The way and manner the disgraced former President swore himself in, after getting the Constitutional Council to smuggle him in by the narrowest of margins, clearly demonstrates that Gbagbo did not get the mandate of the people.

Suddenly, we are being told that Allassan Ouattara did not qualify to stand for the elections, and that he was allowed to contest by Laurent Gbagbo. On what basis did Gbagbo allow him to contest?  Was Gbagbo the Electoral Commissioner?

It looks like there is a subtle attempt, marshaled by the administration of Prof. John Evans Atta Mills, to make Gbagbo acceptable to the international community, through the backdoor.

Tongues are wagging that Gbagbo, who claims socialist credentials, contributed to the campaign fund of President John Evans Atta Mills. The Chronicle is not bothered about whether or not money did change hands between the Ivorian leader and the present occupant of Government House. That could be a secret shared only by the two leaders. But, we are seriously worried about the attempts to drag the name of Ghana through the Ivorian mess.

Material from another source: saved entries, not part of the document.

Relaxed structures: Fm-3m TaN(100) on I-4 Ni3P(110)

3 cells of TaN(100) on 1 of Ni3P(110), with [001] along [001]; the film is strained by −1.6% and −5.0% in the plane and +1.9% along its normal. The learned potential PET-MAD placed the film on the substrate, for up to three pairs of terminations. DFT then relaxed up to 6 Å on each side of the interface, with the rest of the substrate held and the rest of the film rigid, and the same atoms of each slab alone.

The interface (18 N, 24 Ni, 8 P and 18 Ta atoms), relaxed in r2SCAN+rVV10:
68
Lattice="4.317 0 0 2.1585 6.2539 0 0 0 38.4" pbc="T T F"
Ni 4.338 2.955 6.811
Ni 3.353 5.364 6.767
P 5.504 4.735 6.939
Ni 3.261 0.662 7.048
P 1.118 1.201 7.361
Ni 2.256 3.033 7.842
Ni 2.167 5.585 8.835
Ni 4.301 4.324 8.894
Ni 4.306 1.933 9.198
Ni 2.145 0.707 9.326
Ni 2.201 3.341 10.227
P 5.311 5.221 10.559
P 1.157 1.642 11.089
Ni 3.159 5.622 11.136
Ni 3.338 1.045 11.514
Ni 4.296 3.453 11.455
Ni 2.153 2.823 12.846
Ni 5.505 5.221 12.83
Ni 1.002 0.665 13.191
P 3.328 4.626 13.226
P 3.172 1.072 13.778
Ni 4.37 2.944 14.137
Ni 4.33 5.577 14.987
Ni 2.131 4.321 15.107
Ni 4.338 0.715 15.549
Ni 2.117 1.95 15.459
Ni 4.364 3.329 16.547
P 3.201 5.206 16.834
P 3.262 1.617 17.373
Ni 5.402 5.698 17.377
Ni 2.13 3.419 17.632
Ni 1.089 1.006 17.716
Ta 4.152 4.416 19.189
Ta 4.093 0.316 20.044
Ta 1.983 2.316 20.007
N 1.946 0.001 20.132
N 4.154 2.579 20.094
N 1.969 4.447 20.228
Ta 1.964 0.299 22.187
Ta 4.125 2.281 22.177
Ta 1.962 4.397 22.295
N 4.123 4.416 22.584
N 4.126 0.201 22.654
N 1.967 2.35 22.702
N 4.128 2.325 24.548
N 1.97 0.23 24.551
N 1.966 4.406 24.61
Ta 4.13 0.243 24.903
Ta 1.97 2.312 24.905
Ta 4.125 4.405 24.877
Ta 1.957 0.233 26.871
Ta 4.116 2.318 26.871
Ta 1.957 4.402 26.871
N 4.115 0.234 27.224
N 1.956 2.319 27.224
N 4.115 4.404 27.224
N 1.975 0.232 29.18
N 4.133 2.317 29.18
N 1.975 4.402 29.18
Ta 4.134 0.231 29.456
Ta 1.975 2.316 29.456
Ta 4.134 4.401 29.456
Ta 1.96 0.228 31.405
Ta 4.119 2.312 31.405
Ta 1.96 4.397 31.405
N 4.118 0.229 31.795
N 1.959 2.313 31.795
N 4.118 4.398 31.795

The slab of I-4 Ni3P(110) alone (24 Ni and 8 P atoms), relaxed in r2SCAN+rVV10:
32
Lattice="4.317 0 0 2.1585 6.2539 0 0 0 24" pbc="T T F"
Ni 3.353 5.364 6.612
Ni 4.338 2.955 6.656
P 5.504 4.735 6.784
Ni 3.261 0.662 6.893
P 1.118 1.201 7.206
Ni 2.256 3.033 7.687
Ni 4.301 4.324 8.739
Ni 2.167 5.585 8.68
Ni 4.306 1.933 9.043
Ni 2.145 0.707 9.171
Ni 2.201 3.341 10.072
P 5.311 5.221 10.404
P 1.157 1.642 10.934
Ni 3.159 5.622 10.981
Ni 4.296 3.453 11.3
Ni 3.338 1.045 11.359
Ni 2.153 2.839 12.663
Ni 5.494 5.223 12.683
Ni 1.012 0.67 13.026
P 3.315 4.646 13.1
P 3.169 1.088 13.603
Ni 4.373 2.957 13.949
Ni 4.301 5.587 14.861
Ni 2.141 4.338 14.981
Ni 4.318 0.694 15.334
Ni 2.135 1.945 15.279
Ni 4.411 3.255 16.338
P 3.274 5.081 16.826
Ni 5.415 5.643 17.115
P 3.331 1.562 17.247
Ni 1.171 0.917 17.399
Ni 2.164 3.337 17.359

The strained slab of Fm-3m TaN(100) alone (18 N and 18 Ta atoms), relaxed in r2SCAN+rVV10:
36
Lattice="4.317 0 0 2.1585 6.2539 0 0 0 25.6" pbc="T T F"
N 4.446 1.864 6.84
N 2.289 3.948 6.838
N 4.447 6.033 6.838
Ta 2.288 1.864 7.287
Ta 4.448 3.949 7.287
Ta 2.289 6.032 7.287
Ta 4.445 1.865 9.207
Ta 2.286 3.949 9.207
Ta 4.444 6.034 9.207
N 2.285 1.865 9.503
N 4.446 3.95 9.502
N 2.287 6.034 9.502
N 4.444 1.864 11.451
N 2.287 3.949 11.45
N 4.446 6.034 11.451
Ta 2.289 1.864 11.833
Ta 4.445 3.949 11.833
Ta 2.287 6.033 11.834
Ta 4.435 1.866 13.771
Ta 2.276 3.951 13.771
Ta 4.435 6.035 13.771
N 2.276 1.867 14.125
N 4.434 3.952 14.125
N 2.276 6.036 14.125
N 4.453 1.865 16.081
N 2.294 3.95 16.081
N 4.453 6.035 16.081
Ta 2.295 1.864 16.356
Ta 4.453 3.949 16.356
Ta 2.295 6.033 16.356
Ta 4.438 1.861 18.306
Ta 2.28 3.945 18.306
Ta 4.438 6.03 18.306
N 2.279 1.862 18.696
N 4.437 3.946 18.696
N 2.279 6.031 18.696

It looks like this nation is dragging its internationally accepted democratic credentials into the mess in Cote d'Ivoire to bail out the socialist head. Gbagbo has clearly lost the nod of his people to lead them. When the former History Professor  initially won a five-year mandate to lead our western neighbours, Gbagbo was given a five-year term.

It took him 10 years to face his people at the polls once more. Five more years added to his term was completely his mandate, but the international community bought that idea, as a result of the civil conflict that engulfed the nation.

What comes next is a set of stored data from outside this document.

Relaxed surfaces of Gd3AlO6 (Cmc21)

Miller indices refer to the conventional cell with roughly a = 8.9 Å, b = 11.1 Å, c = 5.4 Å. A slab's termination, or an adsorbate's site, needn't be the most stable one. Unless it was free, the lattice is the bulk crystal's, which may come from another functional.

A (110) slab (4 Al, 12 Gd and 24 O atoms, net moment 28 μB), relaxed in r2SCAN:
40
Lattice="5.4297 0 0 0 7.1761 0 0 0 28.7304" pbc="T T F"
O 1.643 2.95 7.939
Gd 2.308 0.824 8.104
O 1.502 5.977 8.154
Al 2.244 4.459 8.677
O 3.971 4.581 8.989
O 3.961 0.827 9.431
Gd 5.224 2.783 9.539
O 1.205 0.995 9.934
Gd 5.405 6.218 10.058
O 1.358 4.288 10.27
O 4.125 2.895 11.527
Gd 2.714 0.903 11.622
O 3.951 6.181 11.851
O 1.235 6.401 12.087
Gd 2.487 4.534 12.244
O 1.333 2.504 12.863
Al 5.01 2.662 13.047
O 4.133 1.234 13.642
Gd 5.21 6.371 13.749
O 4.374 3.98 14.059
O 1.66 4.789 14.671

Ten years in the life of any Presidency is enough for any democrat to execute his or her programme. There cannot be any moral right for anybody to extend the life of Gbagbo's Presidency, under the guise of dialogue or power-sharing. Why would the incumbent call for power-sharing, if indeed, Gbagbo had won the election?

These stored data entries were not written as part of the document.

Relaxed point defects in WN (Pm-3m)

Each is one defect in a periodic cell, named by the atoms that it adds and removes. Nearby atoms may have rearranged, and its site needn't be the most stable one. Unless it was free, the lattice is the bulk crystal's, which may come from another functional.

Cu in place of one W atom (CuN36W35), relaxed in r2SCAN:
72
Lattice="4.1006 8.2012 4.1006 4.1006 4.1006 -8.2012 -8.2012 4.1006 4.1006" pbc="T T T"
W 0.051 6.145 -6.155
Cu 4.101 6.151 -6.151
W 2.119 4.063 -6.148
N 2.077 4.103 -4.1
W -2.046 6.155 -4.109
N 0.008 6.156 -4.113
W 2.108 6.154 -4.067
N 4.098 6.153 -4.066
N -2.066 8.197 -4.103
N 2.066 8.206 -4.098
W 2.046 10.247 -4.092
N 4.1 10.276 -4.095
W 6.151 10.252 -4.101
N 0.003 4.109 -2.075
W 2.05 4.101 -2.05
W 0.004 6.18 -2.079
N -4.098 8.164 -2.054
W -2.106 8.166 -2.055
N -0.011 8.212 -2.058
W 2.044 8.204 -2.059
N -0.011 12.294 -2.053
W 2.05 12.302 -2.05
W -2.029 4.086 -2.044
N 4.097 8.213 -2.03
W -0.051 10.258 -2.046
W 4.11 10.284 -2.049
N 4.112 12.31 -2.048
N 0.003 2.048 -0.035
W -1.981 2.053 -0.038
N -2.026 4.102 0.001
N 2.024 4.099 -0.001
N -4.094 6.128 0.01
W 2.023 6.145 0.007
W -6.123 6.157 -0.007
W -2.05 6.151 0
N -0.006 6.174 -0.01
N -2.075 8.2 -0.001
N 2.041 8.204 -0.003
W -2.119 10.249 0.038
N -0.014 10.252 -0.002
W 2.029 10.252 -0.01
N 4.105 10.257 -0.017
N -2.074 12.302 0
N 2.051 12.304 -0.004
N 0 14.328 -0.005
W 1.982 4.138 2.048
W -2.072 8.215 2.044
N 4.105 8.19 2.03
W 4.102 10.245 1.995
W -2.067 12.292 2.046
N 0.003 12.286 2.049
W 0.003 14.303 2.045
W -6.144 4.098 2.059
N -4.089 4.09 2.058
W -1.995 4.136 2.055
N -0.003 4.138 2.054
W -4.104 6.122 2.079
W -0.003 6.2 2.056
N -4.103 8.193 2.075
N -0.003 8.217 2.052
W 2.067 8.211 2.055
W -4.102 10.258 2.106
W 0 10.252 2.05
W -6.209 6.147 4.067
N -4.108 6.146 4.113
N -2.051 8.199 4.104
N 2.074 8.201 4.101
N -4.105 10.246 4.117
W -2.029 10.251 4.111
N 0.014 10.251 4.103
N -2.041 12.3 4.104
W -4.11 10.219 6.15

Cu in place of one N atom (CuN35W36), relaxed in r2SCAN:
72
Lattice="4.1006 8.2012 4.1006 4.1006 4.1006 -8.2012 -8.2012 4.1006 4.1006" pbc="T T T"
W 4.115 6.157 -6.143
W 6.135 8.198 -6.124
W 2.03 2.09 -4.094
N 2.04 4.112 -4.113
N -0.016 6.152 -4.1
W 2.046 6.161 -4.109
N 4.09 6.159 -4.099
Cu -0.852 8.206 -4.095
N 2.042 8.205 -4.093
N 4.093 10.256 -4.1
W 6.133 10.27 -4.087
W 0.022 2.056 -2.055
N -0.013 4.104 -2.052
W 2.045 4.102 -2.08
N -4.113 8.203 -2.053
W 4.093 10.249 -2.051
N -0.013 12.303 -2.051
W 2.037 12.305 -2.072
N 4.089 12.302 -2.052
W 6.132 12.314 -2.064
W -2.072 4.107 -2.014
W -4.079 6.148 -2.048
W -0.038 6.142 -2.034
W 4.085 6.156 -2.049
N -0.012 8.203 -2.047
W 2.059 8.2 -2.047
N 4.092 8.204 -2.05
W -0.041 10.262 -2.037
W -2.126 8.197 -1.889
N -0.012 2.047 0.001
N -2.059 4.091 0.012
N 2.05 4.152 -0.003
N -4.114 6.15 0.002
W -2.058 6.118 -0.001
N -0.01 6.152 0.003
W 2.04 6.183 -0.003
N 2.043 8.203 0.003
W 2.038 10.222 0
W -2.057 10.287 0
N -0.011 10.253 0.002
N 4.085 10.259 -0.002
N -2.056 12.316 -0.003
N 2.049 12.254 0.006
W 1.982 14.193 0.002
N -0.012 14.362 0.001
N -2.051 8.203 0.05
N -4.117 4.101 2.05
W -4.139 6.166 2.042
N -4.111 8.205 2.048
W -2.06 12.308 2.034
W -2.051 4.095 2.061
N -0.012 4.105 2.056
W -0.009 6.158 2.051
W -2.063 8.195 2.069
N -0.011 8.203 2.053
W 2.029 8.207 2.052
N 4.087 8.204 2.056
W -0.001 10.249 2.051
N -0.015 12.301 2.057
W -2.046 6.14 4.089
N -4.114 6.153 4.103
W -6.225 6.314 4.099
N -2.063 8.193 4.106
N 2.054 8.202 4.095
N -4.114 10.249 4.102
W -2.07 10.22 4.101
N -0.012 10.248 4.101
W 2.036 10.239 4.113
N -2.05 12.304 4.054
W -2.12 12.308 5.991
W -0.027 10.239 6.135
W -4.077 10.254 6.151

After the mess leading to the ban of this nation from international sports by the International Olympic Committee, the least the fumbling Atta-Mills administration could do to restrict the damage to our reputation, is to stop flagging the Gbagbo hegemony.

Socialism does not mean that a leader rejected by his people should be forced upon them. Gbagbo is a man whose time has passed. He cannot be part of the equation in charting a new course for La Cote d'Ivoire!